Sensitivity analysis
The Acquisition is subject to an earn out arrangement with a potential pay out of up to an additional $30 million based upon the combined companies’ performance during 2008. As a result of this arrangement, the goodwill may increase by up to $30 million.
The unaudited pro forma condensed combined financial statements reflect a preliminary allocation of the Combined TeT Businesses purchase price to the fair value of assets which has been amortized over an estimated useful life of 2 to 10 years in the pro forma adjustments. The estimated useful life used in the unaudited pro forma condensed combined financial statements could differ materially from the useful lives of the assets that will be determined by external experts following the effective time of the acquisition, and as a result, the final purchase price allocation could differ materially from the preliminary allocation reflected in the unaudited pro forma condensed combined financial statements.
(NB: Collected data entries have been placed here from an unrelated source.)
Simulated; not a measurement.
{"formula": "La2ZnIn3", "space_group": "Cm", "property": "electric field gradients and quadrupole couplings", "method": {"name": "r²SCAN", "program": "dft", "known_error": "In our tests on 74 crystals, none a known magnet or with a U, 83 quadrupole couplings lay typically 10% from the measured ones, but small ones can be far off, and in four salts with nearly degenerate d orbitals Fe's Mössbauer splittings were mostly 1.6 to 3 times too large."}, "notes": ["The gradients are for atoms at rest. Vzz is the tensor's principal value of largest size. A coupling is the size of eQVzz/h, for the isotope's tabulated quadrupole moment Q (Stone, IAEA, INDC(NDS)-0833, 2021). A site's number counts its element's sites in the structure's order.", "Spin–orbit coupling is left out, which can move the gradients at and beside In. In our tests it moved some heavy elements' by next to nothing, and Bi's in Bi₂Se₃ by over half.", "The gradients are those of the magnetic state, whose order, uneven filling of the orbitals or slight distortion can give a site a gradient or an asymmetry that the structure's symmetry forbids. Where it makes a site's atoms differ, the largest is given. An NQR line leaves out the hyperfine field of that order, which would split it.", "The remaining notes are on the crystal's structure and ground state.", "r²SCAN can give a metal moments that are too large, or that the real one lacks, and can choose the wrong order."], "caution": "Some of these results are doubtful; see the notes after them.", "values": {"sites": {"La1": {"Vzz_1e21_V_per_m2": -2.39, "asymmetry": 0.38, "isotope": "139La", "quadrupole_coupling_size_MHz": 11.9, "highest_NQR_line_MHz": 2.51}, "La2": {"Vzz_1e21_V_per_m2": 3.91, "asymmetry": 0.3, "isotope": "139La", "quadrupole_coupling_size_MHz": 19.5, "highest_NQR_line_MHz": 4.13}, "Zn": {"Vzz_1e21_V_per_m2": 2.05, "asymmetry": 0.02, "isotope": "67Zn", "quadrupole_coupling_size_MHz": 6.04, "highest_NQR_line_MHz": 1.81}, "In1": {"Vzz_1e21_V_per_m2": -3.2, "asymmetry": 0.48, "Vzz_axis": "at 66° to its shortest bond (to In)", "isotope": "115In", "quadrupole_coupling_size_MHz": 59.8, "highest_NQR_line_MHz": 9.77}, "In2": {"Vzz_1e21_V_per_m2": 4.64, "asymmetry": 0.86, "Vzz_axis": "at 62° to its shortest bond (to Zn)", "isotope": "115In", "quadrupole_coupling_size_MHz": 86.6, "highest_NQR_line_MHz": 13.5}, "In3": {"Vzz_1e21_V_per_m2": 8.69, "asymmetry": 0.56, "Vzz_axis": "at 78° to its shortest bond (to Zn)", "isotope": "115In", "quadrupole_coupling_size_MHz": 162, "highest_NQR_line_MHz": 26.3}}}, "structure": {"cell": {"a": 11.519, "b": 4.872, "c": 7.902, "beta": 133.3}, "sites": [["La", "2a", 0, 0, 0], ["La", "2a", 0.0668, 0, 0.5656], ["Zn", "2a", 0.3638, 0, 0.5521], ["In", "2a", 0.3708, 0, 0.1722], ["In", "2a", 0.6818, 0, 0.9658], ["In", "2a", 0.707, 0, 0.4096]], "relaxed_in": "r²SCAN", "starting_structure": "a guess, made by putting other elements into another crystal's structure, and relaxing or resizing it with learned potentials"}, "ground_state": {"method": "r²SCAN", "program": "dft", "energy_above_hull_meV_per_atom": 13, "magnetic_order": "ferromagnetic"}, "notes_on_the_results": {"notes": ["By Löwdin's projections, In1's p orbital along the axis of Vzz holds 0.85 electrons, and the two across it 0.74 each on average; In2's p orbital along the axis of Vzz holds 0.76 electrons, and the two across it 0.81 each on average; In3's p orbital along the axis of Vzz holds 0.71 electrons, and the two across it 0.91 each on average. These counts move charge from anions to cations, so they compare only between sites with like neighbours, and to about 0.03 electron. In our tests such counts followed large changes of a gradient, but not always those of about 10%.", "At La1, La2 and Zn, a coarser mesh of k-points may change the gradient by up to a quarter, or by 0.04 × 10²¹ V/m² where it is small.", "Where the asymmetry is near 1, Vzz's sign and axis say little."]}, "run_times": {"this_property": ["r²SCAN single point with electric field gradients, 2 runs (6 atoms, spin-polarised): 1.9 min (1,215 k-points) and 3.8 min (2,592 k-points) on 16 vCPUs (AMD EPYC).", "r²SCAN single point (6 atoms, 576 k-points, spin-polarised): 78 s on 16 vCPUs (AMD EPYC).", "Together these used 1.9 vCPU-hours."]}}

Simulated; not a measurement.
{"formula": "K3Tl2PaSe6", "space_group": "C2/m", "property": "relaxed structure and formation energy", "method": {"name": "r²SCAN+rVV10", "program": "dft", "known_error": "On compounds of Pa to Cm in our tests, with or without rVV10, it missed over 50 measured formation enthalpies by 0.07 to 0.08 eV per atom and 147 volumes by 2.2% on average. Its competing phases and elements may have used any of our builds. Put on one zero, their energies agreed within 0.13 meV per atom in nine of ten, but about one magnetic run in fifty ended in another state."}, "notes": ["A learned potential took the relaxation's first steps, and DFT finished it. No distortion of lower symmetry was looked for, except any that an order of spins or orbitals brings, so the crystal may be unstable against one.", "The values with spin–orbit coupling rest on a further run, with no atom moved. All the others leave it out. With Pa to Cm we haven't tested the coupling's effect on the formation energy against measurement, and it can differ much between functionals and between programs.", "The hull is built from a list of measured and predicted phases of these elements, in the same method. Most of those were relaxed by a learned potential and then loosely by DFT, which in a few left the potential's cell as it was.", "In our tests the cohesive energies of Th to Cm missed by up to 1 eV per atom.", "Without spin–orbit coupling, which lowers free atoms of Tl, Pb, Bi and Po, the cohesive energy is too high.", "A label such as K1 counts that element's sites, in the structure's order.", "The formation energy is relative to bcc K, hcp Tl, tetragonal Pa and trigonal Se.", "Our list of phases has no other structure of this formula, so none was compared.", "Few compounds of Pa have been made, so a missing competing phase is likelier than usual.", "Protactinium has no stable isotope, so this crystal is radioactive."], "caution": "Some of these results are doubtful; see the notes after them.", "values": {"formation_energy_eV_per_atom": -1.149, "energy_above_hull_meV_per_atom": 50, "cohesive_energy_eV_per_atom": 3.69, "band_gap_eV": 0.0, "states_at_fermi_level_per_eV_per_atom": 0.24, "unenhanced_sommerfeld_coefficient_mJ_per_K2_per_mol_of_atoms": 0.57, "density_g_per_cm3": 5.68, "volume_Å3_per_atom": 29.98, "magnetic_order": "none", "formation_energy_with_spin_orbit_eV_per_atom": -1.139, "band_gap_with_spin_orbit_eV": 0.0, "states_at_fermi_level_with_spin_orbit_per_eV_per_atom": 0.24, "dimensions_of_bonding": 3, "is_polar": false, "nearest_neighbours_Å": {"Pa–Se": 2.79, "Tl–Se": 3.03, "K–Se": 3.23}, "neighbours": {"K1": "6 Se (4 at 3.23 and 2 at 3.43 Å) [KSe₆ octahedron, angles 76 to 104°]", "K2": "6 Se (2 at 3.23, 2 at 3.29 and 2 at 3.35 Å) [KSe₆ octahedron, angles 75 to 101°]", "Tl": "6 Se (2 at 3.03, 2 at 3.04 and 2 at 3.05 Å) [TlSe₆ octahedron, angles 80 to 95°]", "Pa": "6 Se at 2.79 Å [PaSe₆ octahedron]", "Se1": "1 Pa at 2.79 Å, 2 Tl at 3.04 Å and 3 K (2 at 3.29 and 1 at 3.43 Å)", "Se2": "1 Pa at 2.79 Å, 2 Tl at 3.03 and 3.05 Å and 3 K (2 at 3.23 and 1 at 3.35 Å)"}, "lowest_mixture_of_other_formulas": [{"formula": "K3PaSe4", "space_group": "P2/c", "share_of_atoms": 0.667, "formation_energy_eV_per_atom": -1.612, "structure_is_by_analogy": true}, {"formula": "TlSe", "space_group": "I4/mcm", "share_of_atoms": 0.333, "formation_energy_eV_per_atom": -0.371, "structure_is_from": "the Materials Project"}], "energy_above_that_mixture_meV_per_atom": 50}, "structure": {"cell": {"a": 7.436, "b": 12.853, "c": 7.92, "beta": 108.08}, "sites": [["K", "2a", 0, 0, 0], ["K", "4g", 0, 0.3232, 0], ["Tl", "4h", 0, 0.1645, 0.5], ["Pa", "2d", 0, 0.5, 0.5], ["Se", "4i", 0.2665, 0, 0.7164], ["Se", "8j", 0.2245, 0.3458, 0.712]], "relaxed_in": "r²SCAN+rVV10", "before_relaxation": {"source": "a calculated one from the Alexandria database", "space_group": "C2/m", "cell": {"a": 7.556, "b": 13.076, "c": 8.057, "beta": 108.24}, "sites": [["K", "2a", 0, 0, 0], ["K", "4g", 0, 0.324, 0], ["Tl", "4h", 0, 0.1648, 0.5], ["Pa", "2d", 0, 0.5, 0.5], ["Se", "4i", 0.2688, 0, 0.7132], ["Se", "8j", 0.2224, 0.3475, 0.7108]]}}, "notes_on_the_results": {"notes": ["The states at the Fermi level are averaged over about 0.1 eV. Its bands overlap so little that this average may be what gives it most of them, so they and the Sommerfeld coefficient are only rough.", "Through its 6 Se, Tl shares edges with 3 Tl and 3 Pa. Through its 6 Se, Pa shares edges with 6 Tl. That count leaves out K.", "No moments survive from a start with parallel spins.", "It has no gap, as the valence and conduction bands overlap, by at least 0.17 eV.", "With spin–orbit coupling it has no gap, as the valence and conduction bands overlap by at least 0.17 eV. Without it there is none, as they overlap by at least 0.17 eV. The two overlaps come from different k-points, so a change in them needn't all be the coupling's."]}, "run_times": {"relaxation_and_ground_state": ["The learned potential PET-MAD, first guess at the structure, which DFT may not use (12 atoms): 12 s on 4 vCPUs (AMD EPYC).", "r²SCAN+rVV10 single point (12 atoms, 3×3×3 k-mesh, spin-polarised): 32 s on 4 vCPUs (Intel Xeon).", "r²SCAN+rVV10 single point, 4 runs (12 atoms): from 6 s (100 k-points, light settings) to 26 s (256 k-points) on 16 vCPUs, summing to 66 s.", "r²SCAN+rVV10 relaxation (12 atoms, 5×5×5 k-mesh, 5 steps): 15 s on 16 vCPUs (Intel Xeon).", "r²SCAN+rVV10 single point with band energies, 3 runs (12 atoms, 135 k-points): from 21 s (bands at 61 k-points) to 38 s (bands at 215 k-points) on 16 vCPUs, summing to 85 s.", "r²SCAN+rVV10 single point with density of states (12 atoms, 63 k-points, 504-point k-mesh for the density of states): 20 s on 16 vCPUs (Intel Xeon).", "r²SCAN+rVV10+SOC single point with density of states (12 atoms, 63 k-points, 504-point k-mesh for the density of states): 1.7 min on 16 vCPUs (Intel Xeon).", "r²SCAN+rVV10+SOC single point with band energies (12 atoms, 63 k-points, bands at 14 k-points): 24 s on 16 vCPUs (Intel Xeon).", "Together these used 86 vCPU-minutes."]}}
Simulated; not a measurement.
{"formula": "Li8CuN3", "space_group": "C2/m", "property": "refractive index and optical absorption", "method": {"name": "r²SCAN by independent particles, moved to HSE06's gap, without excitons, local fields, phonons or spin–orbit coupling", "program": "dft", "known_error": "In our tests on 54 crystals with direct gaps over 1.2 eV, it missed the refractive index measured below the gap by 3% on average, while Abbe numbers were about a quarter too high, and absorption near the edge was often only half the measured."}, "notes": ["The onsets share the error of HSE06's gap. In our tests on 80 compounds of Cu or Ag, HSE06 missed the measured gap by 0.35 eV on average, and was usually too narrow.", "Coordinates of k are in the reciprocal axes of the conventional cell."], "caution": "Some of these results are doubtful; see the notes after them.", "structure": {"cell": {"a": 9.814, "b": 3.625, "c": 7.311, "beta": 98.74}, "sites": [["Li", "4i", 0.0339, 0, 0.3711], ["Li", "4i", 0.3038, 0, 0.9746], ["Li", "4i", 0.3267, 0, 0.3366], ["Li", "4i", 0.3887, 0, 0.7212], ["Cu", "2a", 0, 0, 0], ["N", "2d", 0, 0.5, 0.5], ["N", "4i", 0.1631, 0, 0.1644]], "relaxed_in": "r²SCAN", "starting_structure": "a calculated one from the Alexandria database"}, "values": {"refractive_index_at_long_wavelengths": 2.3, "electronic_permittivity": 5.29, "refractive_index_at_589_nm": 2.68, "refractive_index_at_589_nm_by_polarisation": {"at 33° from c": 2.43, "along b": 2.5, "at 42° from a": 3.07}, "birefringence_at_long_wavelengths": 0.291, "birefringence_at_589_nm": 0.642, "abbe_number": null, "onset_of_direct_absorption_at_1_per_μm_eV": 2.11, "onset_above_band_gap_eV": 0.7, "onset_of_direct_absorption_at_10_per_μm_eV": 2.77, "direct_absorption_at_589_nm_per_μm": 1.0, "efficiency_of_an_ideal_solar_cell_0.5_μm_thick_by_direct_absorption_percent": 12.4}, "ground_state": {"method": "r²SCAN", "program": "dft", "energy_above_hull_meV_per_atom": 0, "magnetic_order": "none"}, "notes_on_the_results": {"notes": ["Every transition is moved up by 0.81 eV, which makes the least direct gap 1.87 eV, as in HSE06. The band gap in HSE06 is 1.40 eV, and without phonons nothing is absorbed between the two.", "The transition across r²SCAN's least direct gap, at the zone-boundary point k = (0, 0, 0.5), is weak: its Kane energy 2|p|²/m is 0.03 eV, as a mean over polarisations. The first transition at that point whose mean Kane energy is 1 eV or more lies 0.91 eV higher.", "Some polarisation reaches 1 per μm at 2.07 eV, and at 2.55 eV all of them do, a spread of 0.48 eV. The first polarisation lies at 39° from a and the last at 29° from c, 88° apart.", "Up to 9 eV, the mean ε₂, smoothed by 0.1 eV, has peaks of 6.4 at 3.4 eV and 5.4 at 4.8 eV.", "Light of 589 nm lies above the direct gap, so the index there is the real part of a complex one, which we haven't tested and which can change fast with the wavelength. The mean index rises by 0.2726 from 656 to 486 nm, for an Abbe number of 6.2, which doesn't count, since the crystal absorbs at or near those wavelengths.", "Sunlight (AM1.5G) offers 32.7 mA/cm² above the band gap of 1.40 eV, of which a film 500 nm thick on a mirror, with no reflection at its front, absorbs 12.5 by direct transitions. With only the radiative loss of a perfect absorber with that gap, a film's efficiency would be 12.4%. With so indirect a gap a real film also absorbs with a phonon's help, as silicon does, and could be far more efficient.", "The remaining notes are on the crystal's structure and ground state.", "At its size, the gap in r²SCAN is typically 20 to 40% too narrow, by our tests, and can be under half the real one."]}, "run_times": {"this_property": ["HSE06 single point (12 atoms, 128 k-points): 28 s on 16 vCPUs (Intel Xeon).", "r²SCAN single point with independent-particle optics (12 atoms, 240 k-points, 60 bands, k·p interpolation between the k-points): 73 s on 4 vCPUs (Intel Xeon).", "r²SCAN single point with independent-particle optics (12 atoms, 240 k-points, 1 k-point for the optics, 16 empty bands): 27 s on 4 vCPUs (Intel Xeon).", "Together these used 14 vCPU-minutes."]}}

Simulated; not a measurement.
{"formula": "Rb2MoI2Cl4", "space_group": "I4/mmm", "property": "relaxed structure and formation energy", "method": {"name": "r²SCAN+U+rVV10 (U = 2.7 eV on Mo)", "program": "dft", "known_error": "On oxides and halides with a U in our tests, it missed measured formation enthalpies by 0.03 eV per atom and volumes by 2% on average. Its competing phases and elements may have used any of our builds. Put on one zero, their energies agreed within 0.13 meV per atom in nine of ten, but about one magnetic run in fifty ended in another state."}, "notes": ["The values with spin–orbit coupling rest on a further run, with no atom moved and the spins started along c. All the others leave it out.", "The hull is built from a list of measured and predicted phases of these elements, in the same method. Most of those were relaxed by a learned potential and then loosely by DFT, which in a few left the potential's cell as it was.", "The energies of the metals with a U, and of O₂, F₂ and Cl₂, each have a shift that is fitted to measured formation enthalpies.", "The formation energy is relative to bcc Rb, Mo's fitted energy, solid I₂ and Cl₂'s fitted energy.", "Our list of phases has no other structure of this formula, so none was compared.", "Its gap is called direct or indirect in the zone of the magnetic cell, which is twice as large as the crystal's primitive cell and folds its bands.", "r²SCAN+U+rVV10 can choose the wrong magnetic order, or give one to a crystal that really has none."], "caution": "Some of these results are doubtful; see the notes after them.", "values": {"formation_energy_eV_per_atom": -1.429, "energy_above_hull_meV_per_atom": 84, "band_gap_eV": 0.96, "gap_is_direct": true, "least_direct_gap_eV": 0.96, "density_g_per_cm3": 3.77, "volume_Å3_per_atom": 32.39, "magnetic_order": "antiferromagnetic", "kind_of_order_is_decided_in_this_method": true, "net_moment_μB_per_formula_unit": 0.0, "formation_energy_with_spin_orbit_eV_per_atom": -1.424, "band_gap_with_spin_orbit_eV": 0.74, "dimensions_of_bonding": 3, "is_polar": false, "nearest_neighbours_Å": {"Mo–Cl": 2.38, "Mo–I": 2.8, "Rb–I": 3.69}, "neighbours": {"Rb": "4 I at 3.69 Å and 8 Cl at 3.74 Å [RbI₄Cl₈ cuboctahedron]", "Mo": "4 Cl at 2.38 Å and 2 I at 2.80 Å [MoCl₄I₂ octahedron]", "I": "1 Mo at 2.80 Å and 4 Rb at 3.69 Å", "Cl": "1 Mo at 2.38 Å and 4 Rb at 3.74 Å"}, "lowest_mixture_of_other_formulas": [{"formula": "Rb3Mo2Cl9", "space_group": "P6_3/mmc", "share_of_atoms": 0.691, "formation_energy_eV_per_atom": -1.771, "structure_is_from": "the Materials Project"}, {"formula": "RbI3", "space_group": "Pnma", "share_of_atoms": 0.222, "formation_energy_eV_per_atom": -0.905, "structure_is_from": "the Materials Project"}, {"formula": "Rb3Mo2I9", "space_group": "P6_3/mmc", "share_of_atoms": 0.086, "formation_energy_eV_per_atom": -1.015, "structure_is_by_analogy": true}], "energy_above_that_mixture_meV_per_atom": 84}, "structure": {"cell": {"a": 7.385, "c": 10.691}, "sites": [["Rb", "4d", 0, 0.5, 0.25], ["Mo", "2a", 0, 0, 0], ["I", "4e", 0, 0, 0.2622], ["Cl", "8h", 0.2282, 0.2282, 0]], "relaxed_in": "r²SCAN+U+rVV10 (U = 2.7 eV on Mo)", "before_relaxation": {"source": "a calculated one, made by putting other elements into a structure from the Materials Project or the Crystallography Open Database and relaxing it with the learned potential PET-OMat", "space_group": "Fmmm", "cell": {"a": 10.599, "b": 10.919, "c": 10.978}, "sites": [["Rb", "8f", 0.25, 0.25, 0.25], ["Mo", "4a", 0, 0, 0], ["I", "8h", 0, 0.2561, 0], ["Cl", "8g", 0.2241, 0, 0], ["Cl", "8i", 0, 0, 0.2179]]}}, "notes_on_the_results": {"notes": ["DFT reaches this structure both by itself and after a learned potential has taken the relaxation's first steps. No distortion of lower symmetry was looked for, except any that an order of spins or orbitals brings, so the crystal may be unstable against one.", "The crystal's relaxation began in space group Fmmm with 9 atoms in the primitive cell, and ended within 0.03 Å of the higher symmetry of space group I4/mmm.", "Occupations of the d shells' natural orbitals, out of 1 for each spin, with U = 2.7 eV on Mo: Mo, majority 0.99 × 2, 0.49, 0.46, 0.27 and minority 0.43, 0.39, 0.19, 0.14 × 2.", "The electrons with a U may settle in several states, and this is the lowest that a search found in this cell.", "The gap in r²SCAN+U+rVV10 may be too narrow, but a U on Mo or W can also open a gap in a crystal that is really a metal."]}, "run_times": {"relaxation_and_ground_state": ["r²SCAN+U+rVV10 single point, 11 runs (spin-polarised): from 12 s (9 atoms, 3×3×3 k-mesh) to 36 s (18 atoms, 32 k-points, light settings) on 4 vCPUs (Intel Xeon), summing to 3.4 min.", "r²SCAN+U+rVV10 single point, 4 runs (spin-polarised): from 8 s (18 atoms, 32 k-points, light settings) to 21 s (18 atoms, 64 k-points) on 16 vCPUs, summing to 55 s.", "r²SCAN+U+rVV10 search for the lowest filling of the orbitals, 3 runs (spin-polarised, light settings): from 48 s (18 atoms, 4 k-points) to 5.4 min (9 atoms, 2×2×2 k-mesh) on 4 vCPUs (Intel Xeon), summing to 11 min.", "r²SCAN+U+rVV10 relaxation, 4 runs (spin-polarised): from 19 s to 35 s (both of those: 18 atoms, 32 k-points, 5 steps) on 16 vCPUs, summing to 1.7 min.", "r²SCAN+U+rVV10 single point (9 atoms, 75 k-points, light settings): 20 s on 4 vCPUs (Intel Xeon).", "r²SCAN+U+rVV10 single point with band energies, 3 runs (18 atoms, spin-polarised): from 23 s (64 k-points, bands at 17 k-points) to 53 s (64 k-points, bands at 43 k-points) on 16 vCPUs (Intel Xeon), summing to 99 s.", "r²SCAN+U+rVV10+SOC single point with band energies, 2 runs (18 atoms, 36 k-points): 22 s (with a search for the band edges over many further k-points) and 53 s (bands at 10 k-points) on 16 vCPUs.", "Together these used 2.4 vCPU-hours."]}}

For illustrative purposes, the following table sets forth the estimated annual impact on pro forma net income caused by each incremental $10 million allocated to amortizable intangible assets in the final purchase price allocation.
                         
    Estimated        
    depreciation   Net income   Per share
Life of Asset in years   expense   impact   impact
    (in millions of USD, except years and per
    share data)
6
    1.7       1.0       0.02  
7
    1.4       0.9       0.02  
 
8
    1.3       0.8       0.01  
 
9
    1.1       0.7       0.01  
10
    1.0       0.6       0.01  
Pro forma condensed combined balance sheet statement adjustments
  (a)   Reflects use of cash, cash equivalents and short-term investments of $73.6 million, including the financing to fund the purchase price.
 
  (b)   Reflects the portion of the purchase price allocated to Thales-e-Transactions companies’ acquired identifiable intangible assets.
 
  (c)   Reflects the addition of goodwill from the purchase price allocation of $ 122.6 million and the elimination of historical carved out Thales-e-Transactions companies’ goodwill of $12.9 million.
 
  (d)   Represents the utilization of the $10 million deposit made as part of the transaction and $2.5 million of deferred direct transaction costs.
 
  (e)   Reflects an estimate of acquisition-related costs.
 
  (f)   Represents the total estimated profit margin for the remaining services to be performed in regards to deferred revenue.
 
  (g)   Represents the deferred taxes resulting for the purchase accounting adjustment.
 
  (h)   Reflects the issuance of a Senior Credit Facility of $60 million with warrants. The fair value of the warrants $16.3 million is reflected as a discount on the Senior Credit Facility, with a corresponding increase in Additional Paid in Capital.
 
  (i)   Reflects the elimination of all components of the historical equity of carved out Thales-e-Transactions companies.
Pro forma condensed statement of combined operations adjustments
  (j)   To reflect annual amortization expense of $11.5 million for identifiable intangible assets recorded in connection with the Thales-e-Transactions companies’ acquisition.
 
  (k)   Adjustment reflects $3.8 million of lower annual interest income due to the use of cash to fund the Thales-e-Transactions companies’ acquisition. An interest rate of 4.5%, which represents Hypercom’s current weighted average interest rate, was used to estimate the reduction in interest income.
 
  (l)   Reflects the 10% interest expense of $6.2 million related to the financing of $60 million plus the amortization expense related to the discount on the debt of $3.5 million.
 
  (m)   Reflects the recognition of the income tax of the above pro forma adjustments at an estimated tax rate of 38%.

 


 

  (n)   As the warrants have an anti-dilutive effect on earnings per share, they are not reflected in the pro forma combined condensed statement of operations.